The irony of being unable to use Parliament’s mobility parking spaces - also occupied by the protesters - was not lost on petition creator Claire Dale, who suffers pain simply to walk.

"They're talking about their civil rights and they have just trampled over the civil rights of a million Kiwis," she told 1News.

"Twenty-four per cent of New Zealanders have a mobility issue. That's a million people, and the few hundred or thousand that were out front making a big old noise [don't have permission to be there]."

More than 2700 Kiwis have signed the petition so far, demanding tougher fines for misusing mobility parking spaces on both public and private property. The current fine in New Zealand for misusing mobility parking spaces is just $150 - in New South Wales it's $549 and one demerit point.

Dale has been working for years to champion New Zealanders like her who need mobility spaces.
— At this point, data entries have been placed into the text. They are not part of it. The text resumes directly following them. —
First-principles data

Ti3Se5 (P-1, no. 2) | hybrid DFT (HSE06) | magnitude of the largest Ti magnetic moment within atomic spheres 0.97 μB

Compound & Symmetry & Case & Method & Theoretical electronic gap between occupied and empty levels [eV] \\
\hline
ordered Cs$_{0.6}$Li$_{0.4}$Br & #8 & $\mathrm{Se_{Br}}$ (3-fold site), substituted fraction x = 1/15 & GW (G0W0 from r2SCAN) & 2.755 \\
Simulation summary

## Li4NiV3(PO4)4 [Pm, #6]
r2SCAN+U results
net magnetization: 0.04 μ_B/atom

## Mn3Co4Ge [I4/mmm, #139]
r²SCAN results
magnetisation μ0M: 1.65 T
spin polarisation at the Fermi level: 91 %

## NiRuIr2 [Pmmm]
r²SCAN results
Ni 3d contribution to N(EF) in states per eV per Ni atom: 1.13
Ru 4d contribution to N(EF) in states per eV per Ru atom: 0.90
Ir 5d contribution to N(EF) in states per eV per Ir atom: 0.85

## AlCrV2O6 [R3, #146]
HSE06 results
size of the largest magnetic moment inside any chromium atomic sphere: 2.39 Bohr magnetons
size of the largest magnetic moment inside any vanadium atomic sphere: 1.54 Bohr magnetons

Computed values

Q: What does r2SCAN meta-GGA give for BiIn₆S₁₂Sb [Pm]?
A: The mixing enthalpy with respect to P21/m BiIn₃S₆ and P21/m SbIn₃S₆ is -0.155 meV/atom.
{"compound": "gas-phase reaction MoF6 + Si(NH2)(OSiH3)3 → Mo(NH2)F5 + SiF(OSiH3)3", "system": "second reactant: a molecular model of an amino group on oxide; surface modeled: silicon oxynitride", "method": "PW6B95-D3(BJ)//ωB97X-D3(BJ)", "remark": "not checked against measurements", "heat of reaction ΔH at 298 K [kJ mol⁻¹]": -63.0}
{"compound": "the gas-phase reaction WCl5 + SiH(OSiH3)3 → WHCl4 + SiCl(OSiH3)3", "system": "second reactant: a molecular model of a hydride; surface modeled: silica", "method": "r2SCAN-D4//ωB97X-D3(BJ)", "remark": "not checked against measurements; strong spin-orbit coupling is left out", "heat of reaction ΔH at 298 K [kJ mol⁻¹]": -15.1}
DFT results

Task: estimate the optB86b-vdW result for sylvanite AgAuTe4.
Answer: cell volume per atom 28 Å³ per atom
Experiment gives it a volume of 27.76 Å³/atom (diffraction).

Task: estimate the DFT-PBE result for monoclinic sodium antimony disulfide (C2/c, #15).
Answer: cell volume per atom 25 Å³ per atom
In experiments on NaSbS2 (P-1), the volume is 23.95 Å³/atom (diffraction).

Q: What does r²SCAN+U+rVV10 with independent particles and HSE06's gap, where absorption reaches 1 per μm give for CdCl2-type NiI2 (R-3m) (on the r2SCAN+U+rVV10 structure) (remark: by direct transitions alone, 0.37 eV above the indirect gap)?
A: The calculated optical band gap energy is 2.73 eV.
When it is measured, the band gap is 1.7 eV (charge-transfer gap).

Q: What does optB88-vdW give for Nd2Te3 (neodymium(III) telluride) (Pnma, #62)?
A: The E_form is -1.5 eV atom⁻¹.
Measurements on Nd2Te3 (phase not stated) find a formation enthalpy of -190 kcal/mol (298 K).

Q: What does r²SCAN+U+rVV10 give for cubic cesium sodium iron chloride?
A: The cell volume per atom is 27 Å³ per atom.
Experiment gives Cs2NaFeCl6 (Fm-3m) a volume of 27.64 Å³/atom (300 K, diffraction).

Task: estimate the HSEsol result for layered LiCoO2 (R-3m).
Answer: K0 177 GPa
Experimentally, LiCoO2 (R-3m) has a bulk modulus of 149 GPa.

Task: estimate the RPBE result for B2 HfRh.
Answer: net magnetic moment μ 0.0 μ_B/atom

Q: What does r²SCANh give for LiZnN (F-43m) (on the r2SCAN structure)?
A: The calculated min. direct gap is 1.75 eV.
When it is measured, the band gap is 1.91 eV (at an unstated temperature).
Computed values

Q: What does DFT (r2SCAN) give for Y$_{12}$Rh$_{6}$In [Im$\bar{3}$]?
A: The absorption of a small sphere in water (400 to 700 nm) is 16 μm²/μm³ and the absorption of a small sphere in water (700 to 1350 nm) is 5.0 μm²/μm³.

Task: estimate the DFT (r2SCAN) result for NbMo$_{2}$Si$_{6}$ [C222].
Answer: absorption of a small sphere in water (400 to 700 nm) 6.9 μm²/μm³ and absorption of a small sphere in water (700 to 1350 nm) 1.7 μm²/μm³

Q: What does DFT (r2SCAN) give for Mg$_{8}$In$_{3}$Bi$_{2}$ [Cmmm]?
A: The absorption of a small sphere in water (400 to 700 nm) is 11 μm²/μm³ and the absorption of a small sphere in water (700 to 1350 nm) is 3.8 μm²/μm³.

Task: estimate the r2SCAN+rVV10 result for La6P3Se2S [C2/m].
Answer: absorption of a small sphere in water (400 to 700 nm) 8.3 μm²/μm³ and absorption of a small sphere in water (700 to 1350 nm) 25 μm²/μm³

Q: What does DFT (r2SCAN) give for Zr$_{4}$GaC$_{2}$ [Cmcm]?
A: The absorption of a small sphere in water (400 to 700 nm) is 13 μm²/μm³ and the absorption of a small sphere in water (700 to 1350 nm) is 7.1 μm²/μm³.

Task: estimate the r2SCAN+U result for NiIrO4 [Cmmm].
Answer: absorption of a small sphere in water (400 to 700 nm) 18 μm²/μm³ and absorption of a small sphere in water (700 to 1350 nm) 5.2 μm²/μm³

Task: estimate the DFT (r2SCAN) result for Ag$_{5}$Ga$_{3}$ [Immm].
Answer: absorption of a small sphere in water (400 to 700 nm) 12 μm²/μm³ and absorption of a small sphere in water (700 to 1350 nm) 2.7 μm²/μm³

Q: What does DFT (r2SCAN) give for HfNi$_{2}$B$_{4}$ [Immm]?
A: The absorption of a small sphere in water (400 to 700 nm) is 16 μm²/μm³ and the absorption of a small sphere in water (700 to 1350 nm) is 5.0 μm²/μm³.

Task: estimate the DFT (r2SCAN) result for La$_{2}$Rh$_{3}$Al$_{5}$ [Ibam].
Answer: absorption of a small sphere in water (400 to 700 nm) 17 μm²/μm³ and absorption of a small sphere in water (700 to 1350 nm) 6.0 μm²/μm³

Task: estimate the DFT (r2SCAN) result for Au3Sn2Si [C2/c].
Answer: absorption of a small sphere in water (400 to 700 nm) 16 μm²/μm³ and absorption of a small sphere in water (700 to 1350 nm) 4.7 μm²/μm³

Task: estimate the DFT (r2SCAN) result for ScNiSb2 [P4/nmm].
Answer: absorption of a small sphere in water (400 to 700 nm) 16 μm²/μm³ and absorption of a small sphere in water (700 to 1350 nm) 5.5 μm²/μm³

Task: estimate the DFT (r2SCAN) result for TmMgIn [P$\bar{6}$2m].
Answer: absorption of a small sphere in water (400 to 700 nm) 15 μm²/μm³ and absorption of a small sphere in water (700 to 1350 nm) 3.2 μm²/μm³

Task: estimate the DFT (r2SCAN) result for ScIrAu$_{2}$ [P4/mmm].
Answer: absorption of a small sphere in water (400 to 700 nm) 8.9 μm²/μm³ and absorption of a small sphere in water (700 to 1350 nm) 1.6 μm²/μm³

Task: estimate the r2SCAN+rVV10 result for La$_{4}$BiSe$_{2}$S [Imma].
Answer: absorption of a small sphere in water (400 to 700 nm) 15 μm²/μm³ and absorption of a small sphere in water (700 to 1350 nm) 20 μm²/μm³

Q: What does DFT (r2SCAN) give for IrPdZnAl [P4mm]?
A: The absorption of a small sphere in water (400 to 700 nm) is 20 μm²/μm³ and the absorption of a small sphere in water (700 to 1350 nm) is 6.8 μm²/μm³.

Task: estimate the DFT (r2SCAN) result for IrGeAs [P21/c].
Answer: absorption of a small sphere in water (400 to 700 nm) 4.9 μm²/μm³ and absorption of a small sphere in water (700 to 1350 nm) 1.8 μm²/μm³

She says confronting people who park without a permit generally ends in abuse.

"If you challenge someone that's in a mobility park that doesn't have a placard, most of the reactions are aggressive and negative. At best I get a dirty look. At worst I get shoved."

CCS Disability Action access coordinator Raewyn Hailes has backed Dale's petition since its inception in August 2021. She told 1News many supporters who wanted to be at Parliament for its presentation to Transport Minister Michael Wood didn't come, feeling unsafe in the chaotic environment.

"[Protesters] just have vehicles parked all over the place - randomly blocking streets, blocking footpaths, blocking transport. So it's very difficult for people with impairments to actually get around that end of the city.

"There's no way Minister Wood could have come out the front doors to accept the petition, and so he agreed that he would accept it by facilitating us entrance to Parliament building through a different way, and so we went in the back."

Hailes said the unusual procedure allowed Wood and MPs from the Green Party, ACT and National to sit down with the small group of disability advocates and really understand the issue.

Claire Dale with Otumoetai College students Josia Vickers and Rachel Dunn who have helped gather signatures for the petition.

"Rather than just a formal speech and then a formal speech back, it was a very good discussion around something that was ironically quite important at the time."

Dale said despite the challenge of accessing Parliament amid the protest, she left the meeting "filled with bubbles".

"What I hope for more than anything else is, I hope that mobility parking on private land for public use becomes a national law - that it is nationally enforceable as it is in so many other countries around the world."

She's also asking the Government to run an education campaign to educate able-bodied people why they shouldn’t be using mobility parking spaces.

"The feeling is that this is the start of a process, and that by no means is the fight over, but at least it will go forward and be heard by a select committee," added Hailes.